I don't see how the bug statement is incorrect, which merely points
out that "C7 C0 0" is an invalid instruction, regardless of whether
the JIT intended to emit C7 /0 imm32, B8+r imm32, 31 /r, 33 /r, or any
other equivalent form.
On Tue, Apr 21, 2020 at 3:32 PM Xi Wang <[email protected]> wrote:
>
> On Tue, Apr 21, 2020 at 10:39 AM H. Peter Anvin <[email protected]> wrote:
> > x32 is not x86-32. In Linux we generally call the latter "i386".
>
> Agreed. Most of the previous patches to this file use "x32" and this
> one just wanted to be consistent.
>
> > C7 /0 imm32 is a valid instruction on i386. However, it is also
> > inefficient when the destination is a register, because B8+r imm32 is
> > equivalent, and when the value is zero, XOR is indeed more efficient.
> >
> > The real error is using EMIT3() instead of EMIT2_off32(), but XOR is
> > more efficient.

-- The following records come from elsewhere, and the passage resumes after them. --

The calculated powder pattern of S8, for X-rays (top) and neutrons (bottom). Lines are given a full width of 0.12°, and some strong peaks are labelled, in the conventional cell of S8, by the reflection that adds the most at their top.

### Polymorph S8

DFT's static cell, in P2_1/c, has a = 8.620, b = 5.925 and c = 12.544 Å, with α = 90.0°, β = 111.5° and γ = 90.0°. The thermal strain comes from the learned potential's phonons in twelve strained cells. To first order it is the elastic compliance times Σ E·γ/V, where E is a mode's energy with its zero-point part, γ its Grüneisen tensor and V the volume. At 300 K that gives 0.77%, 1.61% and 0.84% along a, b and c. The cell then has a = 8.686, b = 6.021 and c = 12.649 Å, with α = 90.0°, β = 111.7° and γ = 90.0°, which is 3.1% larger in volume. The fractional coordinates are left as DFT's.

#### Thermal motion

An atom of mass m has U = Σ E·e·e*/(m·ω²), averaged over the mesh's wave vectors and summed over the branches, where E is a mode's energy with its zero-point part and e the atom's part of its eigenvector. These come from the learned potential's harmonic phonons, on a mesh of 12×8×6. A finite mesh misses a little of the longest waves' motion. At 300 K the distinct sites have the following, in Å², with B = 8π²U for the mean.

| Element and Wyckoff letter | x | y | z | Least U | Middle | Greatest | Mean U | B |
| --- | --- | --- | --- | --- | --- | --- | --- | --- |
| O e | 0.6380 | 0.2174 | 0.7855 | 0.0115 | 0.0125 | 0.0135 | 0.0125 | 0.99 |
| Na e | 0.8462 | 0.2890 | 0.9600 | 0.0151 | 0.0225 | 0.0394 | 0.0256 | 2.03 |
| Na e | 0.1519 | 0.7914 | 0.7802 | 0.0143 | 0.0205 | 0.0469 | 0.0272 | 2.15 |
| Na e | 0.7971 | 0.8753 | 0.8257 | 0.0192 | 0.0226 | 0.0479 | 0.0299 | 2.36 |
| Na e | 0.5127 | 0.0119 | 0.1400 | 0.0147 | 0.0169 | 0.0224 | 0.0180 | 1.42 |
| Na e | 0.5120 | 0.0113 | 0.3660 | 0.0150 | 0.0172 | 0.0235 | 0.0186 | 1.47 |
| Sb e | 0.7988 | 0.7453 | 0.5752 | 0.0107 | 0.0129 | 0.0176 | 0.0137 | 1.08 |

| T (K) | Mean U of O | Mean U of Na | Mean U of Sb |
| --- | --- | --- | --- |
| 0 | 0.0042 | 0.0055 | 0.0019 |
| 100 | 0.0059 | 0.0094 | 0.0049 |
| 200 | 0.0090 | 0.0164 | 0.0093 |
| 300 | 0.0125 | 0.0239 | 0.0137 |
| 400 | 0.0162 | 0.0315 | 0.0183 |
| 600 | 0.0238 | 0.0469 | 0.0273 |
| 900 | 0.0353 | 0.0701 | 0.0409 |

The harmonic mean square displacement along one direction in S8, averaged over directions and over each element's atoms. What remains at 0 K is zero-point motion.

#### The strongest X-ray line, worked through

For 0 1 2, d = 4.2057 Å, so 2θ = 21.11° and sin θ/λ = 0.1189 per Å. Each element's sum is over its atoms in the calculated cell of 28, and holds their phases and thermal factors.

| Element | f (electrons) | Sum, real part | Imaginary part |
| --- | --- | --- | --- |
| O | 6.97 | −1.666 | 0.000 |
| Na | 9.46 | 1.815 | 0.000 |
| Sb | 46.06 | −3.190 | 0.000 |

Adding f times each sum gives |F| = 141.3 electrons. The line's strength is |F|² times the number of equivalent reflections, 4, times the Lorentz and polarisation factor (1 + cos²2θ)/(sin²θ·cos θ) = 56.7. Neutrons have the same form without the factor 1 + cos²2θ.

#### Lines

From 2θ = 3.1° to 70°, 198 distinct reflections reach 1% of the strongest for X-rays or for neutrons. These are the 150 strongest. Reflections that overlap are listed apart.

| h k l | d (Å) | 2θ (°) | Equivalents | X-ray F (electrons) | X-ray strength (strongest = 100) | Neutron F (fm) | Neutron strength (strongest = 100) |
| --- | --- | --- | --- | --- | --- | --- | --- |
| 1 0 0 | 8.0720 | 10.95 | 2 | 16.6 | 2.6 | 16.3 | 38.8 |
| 1 0 −2 | 5.9002 | 15.00 | 2 | 49.1 | 12.2 | 21.6 | 36.6 |
| 0 0 2 | 5.8771 | 15.06 | 2 | 48.7 | 11.9 | 21.1 | 34.8 |
| 1 1 −1 | 4.8574 | 18.25 | 4 | 11.9 | 1.0 | 6.1 | 4.0 |
| 1 1 0 | 4.8262 | 18.37 | 4 | 120.9 | 97.5 | 9.2 | 8.9 |
| 1 1 −2 | 4.2141 | 21.06 | 4 | 139.6 | 97.9 | 20.2 | 33.0 |
| 0 1 2 | 4.2057 | 21.11 | 4 | 141.3 | 100.0 | 20.8 | 34.9 |
| 1 1 1 | 4.1538 | 21.37 | 4 | 8.5 | 0.4 | 6.5 | 3.3 |
| 2 0 −2 | 4.1102 | 21.60 | 2 | 151.6 | 54.8 | 16.7 | 10.8 |
| 1 0 2 | 4.0868 | 21.73 | 2 | 150.5 | 53.4 | 15.9 | 9.6 |
| 2 0 0 | 4.0360 | 22.01 | 2 | 134.2 | 41.4 | 14.9 | 8.3 |
| 1 1 −3 | 3.4358 | 25.91 | 4 | 21.1 | 1.4 | 7.7 | 3.2 |
| 2 1 −2 | 3.3946 | 26.23 | 4 | 70.9 | 16.0 | 24.7 | 32.4 |
| 1 1 2 | 3.3814 | 26.34 | 4 | 68.8 | 14.9 | 24.5 | 31.6 |
| 2 1 0 | 3.3525 | 26.57 | 4 | 74.0 | 16.9 | 14.5 | 10.9 |
| 0 1 3 | 3.2840 | 27.13 | 4 | 37.9 | 4.3 | 17.2 | 14.7 |
| 1 0 −4 | 3.1622 | 28.20 | 2 | 96.3 | 12.6 | 4.2 | 0.4 |
| 2 1 −3 | 3.0515 | 29.24 | 4 | 26.1 | 1.7 | 14.1 | 8.5 |
| 0 2 0 | 3.0105 | 29.65 | 2 | 177.5 | 38.5 | 37.9 | 30.1 |
| 2 0 −4 | 2.9501 | 30.27 | 2 | 71.7 | 6.0 | 7.5 | 1.1 |
| 0 0 4 | 2.9386 | 30.39 | 2 | 70.2 | 5.7 | 6.3 | 0.8 |
| 0 2 1 | 2.9164 | 30.63 | 4 | 42.7 | 4.2 | 14.1 | 7.8 |
| 1 2 0 | 2.8207 | 31.70 | 4 | 131.8 | 36.8 | 33.6 | 41.8 |
| 3 0 0 | 2.6907 | 33.27 | 2 | 258.4 | 63.7 | 61.4 | 63.7 |
| 1 2 −2 | 2.6816 | 33.39 | 4 | 84.0 | 13.4 | 2.8 | 0.3 |
| 0 2 2 | 2.6794 | 33.42 | 4 | 83.9 | 13.3 | 2.2 | 0.2 |
| 1 2 1 | 2.6659 | 33.59 | 4 | 46.3 | 4.0 | 20.1 | 13.4 |
| 2 1 −4 | 2.6492 | 33.81 | 4 | 211.5 | 82.5 | 35.9 | 42.2 |
| 0 1 4 | 2.6408 | 33.92 | 4 | 203.6 | 75.9 | 32.5 | 34.5 |
| 3 1 −2 | 2.5999 | 34.47 | 4 | 120.8 | 25.8 | 5.6 | 1.0 |
| 2 1 2 | 2.5900 | 34.60 | 4 | 122.2 | 26.2 | 4.7 | 0.7 |
| 3 1 −1 | 2.5855 | 34.67 | 4 | 26.4 | 1.2 | 8.8 | 2.4 |
| 3 0 −4 | 2.4962 | 35.95 | 2 | 192.6 | 29.9 | 46.8 | 32.0 |
| 1 0 4 | 2.4822 | 36.16 | 2 | 198.5 | 31.4 | 50.8 | 37.3 |
| 2 2 −1 | 2.4739 | 36.28 | 4 | 42.0 | 2.8 | 18.1 | 9.4 |
| 3 1 0 | 2.4565 | 36.55 | 4 | 134.8 | 28.3 | 37.1 | 39.1 |
| 2 2 −2 | 2.4287 | 36.98 | 4 | 140.6 | 29.9 | 21.0 | 12.3 |
| 1 2 2 | 2.4239 | 37.06 | 4 | 139.6 | 29.4 | 20.2 | 11.3 |
| 2 2 0 | 2.4131 | 37.23 | 4 | 208.1 | 64.7 | 55.6 | 84.8 |
| 1 1 −5 | 2.3253 | 38.69 | 4 | 24.5 | 0.8 | 10.3 | 2.7 |
| 3 1 −4 | 2.3059 | 39.03 | 4 | 168.0 | 38.0 | 61.3 | 94.8 |
| 1 1 4 | 2.2948 | 39.23 | 4 | 174.4 | 40.5 | 63.3 | 100.0 |
| 2 1 −5 | 2.2819 | 39.46 | 4 | 38.9 | 2.0 | 19.1 | 9.0 |
| 0 1 5 | 2.1898 | 41.19 | 4 | 23.5 | 0.7 | 14.0 | 4.5 |
| 1 2 −4 | 2.1804 | 41.38 | 4 | 172.7 | 35.2 | 44.4 | 44.8 |
| 4 0 −2 | 2.1707 | 41.57 | 2 | 128.0 | 9.6 | 26.6 | 8.0 |
| 3 0 2 | 2.1627 | 41.73 | 2 | 126.5 | 9.3 | 26.1 | 7.6 |
| 2 2 −4 | 2.1071 | 42.89 | 4 | 48.9 | 2.6 | 44.3 | 41.8 |
| 0 2 4 | 2.1028 | 42.98 | 4 | 50.2 | 2.7 | 45.6 | 44.2 |
| 2 0 −6 | 2.0919 | 43.21 | 2 | 83.7 | 3.8 | 1.9 | 0.0 |
| 1 0 −6 | 2.0888 | 43.28 | 2 | 80.5 | 3.5 | 1.6 | 0.0 |
| 3 2 −2 | 2.0820 | 43.43 | 4 | 14.3 | 0.2 | 14.5 | 4.4 |
| 2 2 2 | 2.0769 | 43.54 | 4 | 15.3 | 0.2 | 14.6 | 4.4 |
| 3 2 −1 | 2.0746 | 43.59 | 4 | 33.5 | 1.2 | 21.9 | 9.9 |
| 4 0 −4 | 2.0551 | 44.03 | 2 | 11.6 | 0.1 | 43.0 | 18.8 |
| 2 0 4 | 2.0434 | 44.29 | 2 | 17.1 | 0.1 | 41.4 | 17.3 |
| 3 2 0 | 2.0062 | 45.16 | 4 | 89.2 | 7.7 | 5.1 | 0.5 |
| 2 1 −6 | 1.9761 | 45.89 | 4 | 98.7 | 9.1 | 14.5 | 4.0 |
| 1 1 −6 | 1.9734 | 45.95 | 4 | 100.6 | 9.4 | 15.3 | 4.4 |
| 3 0 −6 | 1.9667 | 46.12 | 2 | 100.4 | 4.7 | 7.5 | 0.5 |
| 0 0 6 | 1.9590 | 46.31 | 2 | 99.9 | 4.6 | 5.8 | 0.3 |
| 1 3 0 | 1.9477 | 46.59 | 4 | 73.7 | 4.9 | 16.7 | 5.1 |
| 4 1 −4 | 1.9449 | 46.66 | 4 | 98.6 | 8.8 | 25.5 | 12.0 |
| 2 1 4 | 1.9350 | 46.92 | 4 | 86.4 | 6.6 | 20.0 | 7.3 |
| 3 2 −4 | 1.9216 | 47.27 | 4 | 48.0 | 2.0 | 13.7 | 3.4 |
| 1 2 4 | 1.9152 | 47.43 | 4 | 53.0 | 2.4 | 10.0 | 1.8 |
| 4 1 0 | 1.9134 | 47.48 | 4 | 118.2 | 12.1 | 17.3 | 5.4 |
| 1 3 −2 | 1.9001 | 47.83 | 4 | 129.5 | 14.3 | 30.5 | 16.5 |
| 0 3 2 | 1.8993 | 47.85 | 4 | 133.1 | 15.1 | 32.2 | 18.3 |
| 1 3 1 | 1.8945 | 47.98 | 4 | 7.7 | 0.1 | 13.4 | 3.2 |
| 3 2 1 | 1.8930 | 48.02 | 4 | 50.2 | 2.1 | 29.2 | 15.0 |
| 3 1 −6 | 1.8695 | 48.66 | 4 | 55.9 | 2.6 | 24.0 | 9.9 |
| 0 1 6 | 1.8629 | 48.85 | 4 | 55.8 | 2.5 | 25.9 | 11.4 |
| 2 3 −1 | 1.8218 | 50.03 | 4 | 40.7 | 1.3 | 23.9 | 9.4 |
| 2 3 −2 | 1.8035 | 50.57 | 4 | 61.6 | 2.9 | 26.2 | 11.1 |
| 1 3 2 | 1.8015 | 50.63 | 4 | 57.6 | 2.5 | 24.9 | 9.9 |
| 0 3 3 | 1.7863 | 51.09 | 4 | 37.3 | 1.0 | 24.6 | 9.6 |
| 4 0 −6 | 1.7699 | 51.60 | 2 | 33.2 | 0.4 | 25.8 | 5.2 |
| 4 2 −2 | 1.7608 | 51.89 | 4 | 147.8 | 15.5 | 42.2 | 27.4 |
| 1 0 6 | 1.7605 | 51.89 | 2 | 39.0 | 0.5 | 27.8 | 6.0 |
| 3 2 2 | 1.7564 | 52.02 | 4 | 148.7 | 15.6 | 42.9 | 28.2 |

However, let's make the bug statement *correct*, or it
> > is going to confuse the Hades out of people in the future.
>
> I don't see how the bug statement is incorrect, which merely points
> out that "C7 C0 0" is an invalid instruction, regardless of whether
> the JIT intended to emit C7 /0 imm32, B8+r imm32, 31 /r, 33 /r, or any
> other equivalent form.
You should explain the reason it is invalid, ie. the instruction
encoding needs a 32-bit immediate but the current code only emits an
8-bit immediate.
--
Brian Gerst
On Tue, Apr 21, 2020 at 8:22 PM Brian Gerst <[email protected]> wrote:
> You should explain the reason it is invalid, ie. the instruction
> encoding needs a 32-bit immediate but the current code only emits an
> 8-bit immediate.
Thanks! Will do in v2.
On April 21, 2020 12:26:12 PM PDT, Xi Wang <[email protected]> wrote:
>On Tue, Apr 21, 2020 at 10:39 AM H. Peter Anvin <[email protected]> wrote:
>> x32 is not x86-32. In Linux we generally call the latter "i386".
>
>Agreed. Most of the previous patches to this file use "x32" and this
>one just wanted to be consistent.
>
>> C7 /0 imm32 is a valid instruction on i386. However, it is also
>> inefficient when the destination is a register, because B8+r imm32 is
>> equivalent, and when the value is zero, XOR is indeed more efficient.
>>
>> The real error is using EMIT3() instead of EMIT2_off32(), but XOR is
>> more efficient. However, let's make the bug statement *correct*, or
>it
>> is going to confuse the Hades out of people in the future.
>
>I don't see how the bug statement is incorrect, which merely points
>out that "C7 C0 0" is an invalid instruction, regardless of whether
>the JIT intended to emit C7 /0 imm32, B8+r imm32, 31 /r, 33 /r, or any
>other equivalent form.
C7 C0 0 is *not* an invalid instruction, although it is incomplete. It is a different, but arguably even more serious, problem.
--
Sent from my Android device with K-9 Mail. Please excuse my brevity.
On Wed, Apr 22, 2020 at 12:13 AM <[email protected]> wrote:
> C7 C0 0 is *not* an invalid instruction, although it is incomplete. It is a different, but arguably even more serious, problem.
Yep, it would "eat" three bytes coming after that. :)